As the Senate considered a measure to empower state and local governments that want to counter the BDS movement, Ms Tlaib tweeted: “They forgot what country they represent. This is the U.S. where boycotting is a right & part of our historical fight for freedom & equality. Maybe a refresher on our U.S. Constitution is in order, then get back to opening up our government instead of taking our rights away.” Ms Tlaib immediately came under fire from Abe Foxman, the former national director of the Anti-Defamation League, who accused her of engaging in a “classic antisemitic canard of double loyalty”.

Ms Tlaib’s fellow Democrats didn’t pull their punches, either. “We oppose your charge of dual loyalty,” the Jewish Democratic Council of America tweeted. “It’s wrong, dangerous and hurts the cause of peace.”

Once again, Ms Tlaib refused to retreat, responding to criticism from the bill’s sponsor, Republican senator Marco Rubio, by arguing: “It’s clear my earlier tweet was critical of US Senators like yourself, who are seeking to strip Americans of their constitutional right to free speech.”

There were sound reasons to oppose Senate Republicans’ attempt to turn support for Israel into a political football as a way of distracting attention from Mr Trump’s unpopular shutdown of the federal government.

Even Democrats such as Senator Ben Cardin, who has pushed anti-BDS legislation, oppose the Republicans’ tactics, while other moderate, pro-Israel Democrats, such as Senator Dianne Feinstein, say they cannot support legislation which they believe restricts First Amendment rights to free speech.

Foreign policy commentator Josh Rogin has argued the Republicans are attempting to set a trap for aspiring Democrat presidential candidates.

Referring to growing anti-Israel sentiment among left-wing grassroots Democrats who will help pick the party’s 2020 nominee, he suggested: “Each of the dozen or more Democratic lawmakers potentially running for president will have to take a position [on the anti-BDS bill], one that either hurts them with progressives in the primary or moderates in the general election.”
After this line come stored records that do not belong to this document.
Relaxed point defects in Cu2ZnSnS4 (I-42m)

Each is one defect in a periodic cell, named by the atoms that it adds and removes. Nearby atoms may have rearranged, and its site needn't be the most stable one. Unless it was free, the lattice is the bulk crystal's, which may come from another functional.

One interstitial Co atom (CoCu12S24Sn6Zn6, charge +3, atomic moments summing to 3.7 μB), loosely relaxed in r2SCAN:
49
Lattice="2.702 -8.1061 -5.4275 2.702 8.1061 -5.4275 8.1061 -2.702 5.4275" pbc="T T T"
Cu 5.401 -2.656 -8.13
Cu 8.077 0.032 -8.135
S 4.018 -4.016 -6.891
S 6.771 -1.347 -6.857
S 4.037 1.42 -6.863
Zn 2.725 -8.023 -5.425
Sn 5.407 -5.366 -5.426
Zn 2.74 -2.742 -5.421
Zn 8.072 -2.632 -5.418
Sn 5.388 0.009 -5.4
Sn 10.798 0.013 -5.419
Zn 2.835 2.705 -5.394
Zn 8.054 2.655 -5.42
Sn 5.384 5.424 -5.417
S 4.025 -6.752 -3.971
S 6.829 -3.999 -3.983
S 3.981 -1.387 -3.972
S 9.419 -1.381 -3.969
S 12.25 -3.913 -3.931
S 6.771 1.387 -3.943
S 4.004 4.049 -3.947
Cu 5.353 -2.751 -2.771
Cu 2.726 -5.372 -2.715
Cu 8.073 -5.4 -2.691
Cu 10.817 -2.654 -2.688
Cu 2.688 -0.061 -2.658
Cu 8.105 -0.001 -2.731
Cu 5.394 2.721 -2.716
S 9.56 -4.161 -1.491
S 4.042 1.336 -1.483
S 6.648 4.177 -1.485
S 9.47 -9.484 -1.442
S 6.707 -6.709 -1.43
S 4.097 -4.069 -1.409
S 6.743 -1.38 -1.364
S 1.251 -1.315 -1.418
S 9.434 1.354 -1.335
Sn 8.091 -2.973 0.003
Zn 5.241 0.017 -0.039
Co 8.09 -0.02 0.015
Sn 8.093 2.978 0.016
S 6.745 1.344 1.349
S 9.435 -1.371 1.372
S 9.497 -6.718 1.464
S 6.632 -4.166 1.514
S 4.057 -1.272 1.461
Cu 8.12 -5.416 2.693
Cu 5.376 -2.661 2.682
Cu 8.09 0.001 2.741

One interstitial Co atom (CoCu12S24Sn6Zn6, charge +1, atomic moments summing to 2 μB), loosely relaxed in r2SCAN:
49
Lattice="2.702 -8.1061 -5.4275 2.702 8.1061 -5.4275 8.1061 -2.702 5.4275" pbc="T T T"
Cu 5.374 -2.674 -8.111
Cu 8.096 -0.013 -8.111
Cu 5.399 2.672 -8.107
S 4.003 -3.984 -6.826
S 6.796 -1.396 -6.831
S 4.003 1.378 -6.832
Sn 5.443 -5.403 -5.369
Zn 8.11 -2.718 -5.404
Sn 5.405 0.002 -5.4
Sn 10.806 0.003 -5.397
Zn 8.101 2.713 -5.42
Sn 5.399 5.404 -5.421
Zn 2.713 -2.69 -5.314
S 4.021 -6.795 -3.955
S 12.29 -3.931 -3.995
S 9.443 -1.433 -3.976
S 6.802 1.395 -3.975
S 3.982 4.031 -3.986
S 6.837 -4.019 -3.933
S 4.036 -1.387 -3.935
Co 10.819 -5.415 -3.13
Cu 8.109 -0.038 -2.762
Cu 5.376 2.71 -2.757
Cu 8.154 -5.46 -2.667
Cu 10.84 -2.768 -2.683
Cu 5.414 -2.736 -2.688
Cu 2.7 0.01 -2.707
S 1.316 -1.323 -1.456
S 6.729 -1.323 -1.456
S 4.079 1.343 -1.457
S 9.502 1.274 -1.497
S 6.682 4.124 -1.506
S 9.475 -9.485 -1.435
S 6.708 -6.729 -1.41
S 4.076 -4.099 -1.427
S 9.51 -4.119 -1.394
Sn 8.119 2.729 -0.191
Zn 5.318 -0.075 -0.11
Zn 0.105 0.1 -0.088
Sn 8.095 -2.663 0.046
Zn 10.793 0.005 0.016
S 6.712 -4.097 1.45
S 4.083 -1.293 1.442
S 6.646 1.235 1.426
S 9.507 -6.731 1.479
S 9.498 -1.279 1.483
Cu 8.107 -5.409 2.706
Cu 5.409 -2.68 2.682
Cu 8.084 0.055 2.747

One interstitial Co atom (CoCu12S24Sn6Zn6, charge -1, atomic moments summing to 1.8 μB), loosely relaxed in r2SCAN:
49
Lattice="2.702 -8.1061 -5.4275 2.702 8.1061 -5.4275 8.1061 -2.702 5.4275" pbc="T T T"
Cu 5.385 -2.705 -8.217
Cu 8.119 -0.054 -8.098
Cu 5.425 2.641 -8.107
S 3.908 -3.866 -6.941
S 4.001 1.343 -6.853
S 6.802 -1.446 -6.84
Sn 5.421 -5.343 -5.451
Zn 8.13 -2.772 -5.407
Sn 5.412 -0.032 -5.431
Sn 10.841 -0.012 -5.402
Sn 5.403 5.394 -5.437
Zn 2.744 -2.697 -5.302
S 12.338 -3.933 -4.059
S 9.45 -1.438 -3.996
S 6.808 1.376 -4.011
S 4.003 3.993 -4.023
S 4.072 -6.815 -3.93
S 6.886 -4.021 -3.906
S 4.056 -1.395 -3.93
Co 10.718 -5.538 -3.213
Cu 10.851 -2.794 -2.791
Cu 8.122 -0.037 -2.77
Cu 5.41 2.7 -2.765
Cu 8.116 -5.484 -2.656
Cu 5.456 -2.737 -2.683
Cu 2.738 0.043 -2.711
S 9.67 -4.253 -1.515
S 1.352 -1.314 -1.476
S 6.712 -1.272 -1.461
S 4.148 1.321 -1.459
S 9.538 1.282 -1.538
S 6.712 4.134 -1.54
S 9.513 -9.522 -1.402
S 6.698 -6.753 -1.375
S 4.1 -4.104 -1.433
Sn 8.102 2.689 -0.17
Sn 8.177 -2.719 -0.059
Zn 5.358 -0.047 -0.091
Zn 5.421 -5.382 0.033
Zn 10.771 -0.016 -0.014
Zn 0.147 0.074 -0.03
S 4.081 -1.315 1.419
S 9.538 -6.747 1.486
S 6.708 -4.088 1.458
S 9.527 -1.266 1.489
S 6.536 1.089 1.554
Cu 8.134 -5.385 2.669
Cu 5.433 -2.655 2.664
Cu 8.108 -0.014 2.753

One interstitial Co atom (CoCu12S24Sn6Zn6, charge -3), loosely relaxed in r2SCAN:
49
Lattice="2.702 -8.1061 -5.4275 2.702 8.1061 -5.4275 8.1061 -2.702 5.4275" pbc="T T T"
Cu 5.465 -2.713 -8.217
Cu 8.132 -0.078 -8.065
Cu 5.457 2.634 -8.117
S 3.814 -3.802 -7.124
S 6.814 -1.469 -6.802
S 4.006 1.364 -6.848
Sn 5.327 -5.248 -5.475
Zn 2.822 -8.098 -5.378
Zn 8.146 -2.802 -5.383
Zn 2.769 -2.692 -5.395
Sn 5.397 -0.046 -5.427
Zn 8.095 2.734 -5.326
S 12.309 -3.988 -4.042
S 9.455 -1.42 -3.999
S 6.772 1.362 -3.989
S 4.026 3.992 -4.044
S 4.082 -6.87 -3.901
S 6.884 -3.969 -3.871
S 4.031 -1.4 -3.939
S 9.125 -7.1 -3.628
Co 10.711 -5.551 -3.3
Cu 10.857 -2.74 -2.81
Cu 5.459 -2.68 -2.651
Cu 8.112 -0.05 -2.75
Cu 2.763 0.071 -2.679
Cu 5.385 2.694 -2.73
Cu 7.98 -5.438 -2.622
S 9.747 -4.363 -1.694
S 9.628 1.255 -1.623
S 6.679 4.191 -1.585
S 1.353 -1.297 -1.486
S 9.533 -9.579 -1.36
S 4.119 -4.101 -1.43
S 6.695 -1.221 -1.401
S 4.156 1.332 -1.394
S 6.636 -6.748 -1.314
Sn 8.04 2.597 -0.274
Sn 8.262 -2.778 -0.133
Sn 8.154 -8.116 0.019
Sn 2.714 -2.693 -0.014
Zn 10.755 0.001 -0.015
Zn 5.439 0.067 -0.01
S 9.595 -6.745 1.448
S 4.085 -1.291 1.413
S 6.688 -4.072 1.474
S 9.569 -1.251 1.496
Cu 8.182 -5.361 2.6
Cu 5.44 -2.621 2.658
Cu 8.135 -0.117 2.741

One interstitial Co atom (CoCu12S24Sn6Zn6, charge -2, atomic moments summing to 1.1 μB), loosely relaxed in r2SCAN:
49
Lattice="2.702 -8.1061 -5.4275 2.702 8.1061 -5.4275 8.1061 -2.702 5.4275" pbc="T T T"
Cu 5.402 -2.706 -8.213
Cu 8.13 -0.063 -8.082
Cu 5.441 2.629 -8.101
S 3.854 -3.835 -6.994
S 4.003 1.337 -6.852
S 6.802 -1.455 -6.834
Sn 5.399 -5.324 -5.474
Zn 8.127 -2.791 -5.407
Sn 5.408 -0.044 -5.429
Zn 8.103 2.729 -5.363
Zn 2.75 -2.7 -5.308
S 12.325 -3.955 -4.067
S 9.449 -1.447 -4.006
S 6.789 1.372 -4.003
S 4.008 4.003 -4.034
S 4.076 -6.842 -3.913
S 6.877 -3.994 -3.888
S 4.038 -1.393 -3.926
Co 10.766 -5.512 -3.287
Cu 10.85 -2.793 -2.791
Cu 8.122 -0.046 -2.775
Cu 5.395 2.707 -2.754
Cu 5.453 -2.708 -2.66
Cu 2.752 0.066 -2.684
Cu 8.035 -5.444 -2.636
S 9.713 -4.33 -1.574
S 9.612 1.25 -1.603
S 6.694 4.177 -1.577
S 1.357 -1.306 -1.479
S 9.521 -9.544 -1.381
S 4.101 -4.099 -1.429
S 6.684 -1.219 -1.444
S 4.182 1.314 -1.427
S 6.667 -6.754 -1.338
Sn 8.049 2.601 -0.261
Sn 8.205 -2.714 -0.103
Sn 8.143 -8.122 0.023
Sn 2.705 -2.699 -0.01
Zn 0.139 0.049 0
Zn 5.4 0.001 -0.026
Zn 10.776 -0.012 -0.016
S 4.074 -1.312 1.422
S 9.563 -6.761 1.482
S 6.701 -4.083 1.46
S 9.554 -1.242 1.505
S 6.469 1.056 1.697
Cu 8.167 -5.366 2.626
Cu 5.446 -2.634 2.651
Cu 8.119 -0.042 2.747

One interstitial Co atom (CoCu12S24Sn6Zn6, atomic moments summing to 1.1 μB), loosely relaxed in r2SCAN:
49
Lattice="2.702 -8.1061 -5.4275 2.702 8.1061 -5.4275 8.1061 -2.702 5.4275" pbc="T T T"
Cu 5.375 -2.711 -8.189
Cu 8.113 -0.04 -8.122
Cu 5.412 2.654 -8.122
S 4.002 -3.964 -6.875
S 6.804 -1.427 -6.857
S 4.007 1.353 -6.861
Sn 5.449 -5.376 -5.402
Zn 8.145 -2.736 -5.436
Sn 5.419 -0.019 -5.435
Sn 5.399 5.388 -5.436
Zn 2.738 -2.704 -5.343
S 4.067 -6.791 -3.961
S 12.333 -3.927 -4.013
S 4.058 -1.401 -3.95
S 9.452 -1.433 -3.997
S 6.814 1.373 -4.003
S 4.002 3.99 -4.012
S 6.871 -4.015 -3.946
Co 10.751 -5.505 -3.173
Cu 10.836 -2.795 -2.757
Cu 8.123 -0.041 -2.768
Cu 5.413 2.691 -2.765
Cu 8.139 -5.465 -2.67
Cu 5.441 -2.742 -2.695
Cu 2.727 0.011 -2.728
S 1.34 -1.322 -1.472
S 6.748 -1.328 -1.454
S 4.103 1.333 -1.466
S 9.515 1.283 -1.518
S 6.719 4.103 -1.522
S 9.51 -9.52 -1.425
S 6.709 -6.747 -1.406
S 9.569 -4.154 -1.446
S 4.094 -4.11 -1.441
Zn 5.346 -0.068 -0.1
Sn 8.12 2.697 -0.133
Sn 8.133 -8.119 0.013
Zn 5.418 -5.396 0.007
Sn 8.15 -2.704 0.008
Zn 10.791 -0.01 -0.024
Zn 0.13 0.069 -0.044
S 6.727 -4.094 1.438
S 4.088 -1.322 1.42
S 9.527 -6.737 1.464
S 9.516 -1.288 1.466
S 6.586 1.143 1.496
Cu 8.126 -5.402 2.687
Cu 5.43 -2.684 2.673
Cu 8.111 0.01 2.753

One interstitial Co atom (CoCu12S24Sn6Zn6, charge +2, atomic moments summing to 2.8 μB), loosely relaxed in r2SCAN:
49
Lattice="2.702 -8.1061 -5.4275 2.702 8.1061 -5.4275 8.1061 -2.702 5.4275" pbc="T T T"
Cu 5.4 -2.654 -8.12
Cu 8.088 0.026 -8.126
S 4.019 -4.004 -6.886
S 6.77 -1.341 -6.863
S 4.032 1.417 -6.869
Zn 2.727 -8.028 -5.419
Sn 5.393 -5.373 -5.415
Zn 2.724 -2.737 -5.412
Zn 8.069 -2.623 -5.428
Sn 5.388 0.015 -5.41
Zn 2.844 2.705 -5.389
Zn 8.057 2.666 -5.431
S 4.023 -6.759 -3.97
S 6.83 -4.005 -3.996
S 3.991 -1.38 -3.981
S 9.418 -1.373 -3.979
S 12.251 -3.913 -3.924
S 6.774 1.394 -3.95
S 4.008 4.057 -3.945
Cu 5.356 -2.755 -2.783
Cu 2.725 -5.377 -2.702
Cu 8.074 -5.4 -2.688
Cu 10.808 -2.657 -2.691
Cu 2.687 -0.066 -2.656
Cu 8.095 -0.003 -2.727
Cu 5.39 2.721 -2.714
Cu 10.812 2.682 -2.722
S 9.563 -4.149 -1.497
S 4.037 1.347 -1.488
S 6.642 4.174 -1.483
S 9.475 -9.475 -1.436
S 6.707 -6.713 -1.434
S 4.096 -4.068 -1.423
S 6.74 -1.375 -1.37
S 1.253 -1.327 -1.416
S 9.426 1.336 -1.332
Sn 8.101 -8.077 0.01
Sn 8.093 -3.004 0.005
Sn 2.696 -2.684 0.003
Zn 5.23 0.012 -0.042
Co 8.083 -0.043 0.02
Sn 8.099 3.002 0.01
S 6.743 1.342 1.34
S 9.445 -1.367 1.378
S 9.502 -6.713 1.462
S 6.624 -4.164 1.515
S 4.07 -1.279 1.462
Cu 5.386 -2.667 2.714
Cu 8.097 0.009 2.739

One interstitial Co atom (CoCu12S24Sn6Zn6, charge +4, atomic moments summing to 4.6 μB), loosely relaxed in r2SCAN:
49
Lattice="2.702 -8.1061 -5.4275 2.702 8.1061 -5.4275 8.1061 -2.702 5.4275" pbc="T T T"
Cu 5.404 -2.652 -8.128
S 4.018 -4.017 -6.897
S 6.774 -1.347 -6.862
S 4.048 1.414 -6.865
Zn 2.718 -8.024 -5.431
Sn 5.392 -5.369 -5.432
Zn 2.742 -2.743 -5.426
Zn 8.074 -2.624 -5.422
Sn 5.404 0.009 -5.4
Sn 10.803 0.012 -5.418
Zn 2.842 2.705 -5.404
Zn 8.054 2.652 -5.422
Sn 5.377 5.424 -5.412
S 4.021 -6.763 -3.969
S 6.823 -3.999 -3.993
S 3.994 -1.391 -3.973
S 9.414 -1.376 -3.961
S 12.255 -3.916 -3.927
S 6.774 1.388 -3.935
S 3.994 4.045 -3.949
Cu 5.366 -2.749 -2.751
Cu 5.38 -8.075 -2.705
Cu 2.729 -5.372 -2.713
Cu 8.079 -5.394 -2.704
Cu 10.823 -2.648 -2.689
Cu 2.694 -0.067 -2.669
Cu 8.094 -0.009 -2.689
Cu 5.389 2.725 -2.717
S 9.562 -4.145 -1.489
S 4.037 1.342 -1.483
S 6.641 4.172 -1.484
S 9.473 -9.476 -1.449
S 6.713 -6.707 -1.435
S 4.089 -4.067 -1.408
S 6.74 -1.374 -1.366
S 1.253 -1.316 -1.42
S 9.424 1.338 -1.343
Sn 8.089 -2.994 0.014
Zn 5.229 0.02 -0.034
Co 8.08 -0.028 0.012
Sn 8.093 2.996 0.011
S 9.439 -1.359 1.377
S 6.745 1.338 1.356
S 9.502 -6.708 1.466
S 6.624 -4.165 1.516
S 4.058 -1.277 1.461
Cu 8.114 -5.419 2.708
Cu 5.373 -2.664 2.693
Cu 8.098 0.003 2.698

For Republicans, Ms Tlaib is proving the perfect foil; the face of the anti-Israel far-left which it wants to claim now dominates the Democratic Party. In truth, Ms Tlaib’s support for BDS and a one-state solution is not shared by leaders of the party’s left-wing, such as Senator Bernie Sanders. Her about-turn — she had previously indicated support for two states — led the liberal, pro-Israel lobby group J Street to take the unprecedented step of rescinding its endorsement of her prior to last November’s elections.

Thus came the warning from Matt Lewis — a conservative pundit who is a Trump critic — that Ms Tlaib is in danger of becoming “the Michele Bachmann of the left”.

Ms Bachmann, a hard-right favourite of the Tea Party, briefly shot to fame for her base-pleasing, moderate-repelling rhetoric in the early years of Barack Obama’s presidency.

It is all a far cry from last summer, when Politico magazine lauded 42-year-old Ms Tlaib as “the left’s way forward”, describing her as “steady”, “savvy” and “more poised and knowledgeable” than the likes of rising Democrat star Alexandria Ocasio-Cortez, with whom she is often compared.

It cited her solid record as a state legislator representing an urban Detroit district and her equally impressive electoral history.

Those who believe the Palestinian cause needs more moderate, eloquent voices in Washington may conclude that Ms Tlaib does not yet seem ready to fulfil that role.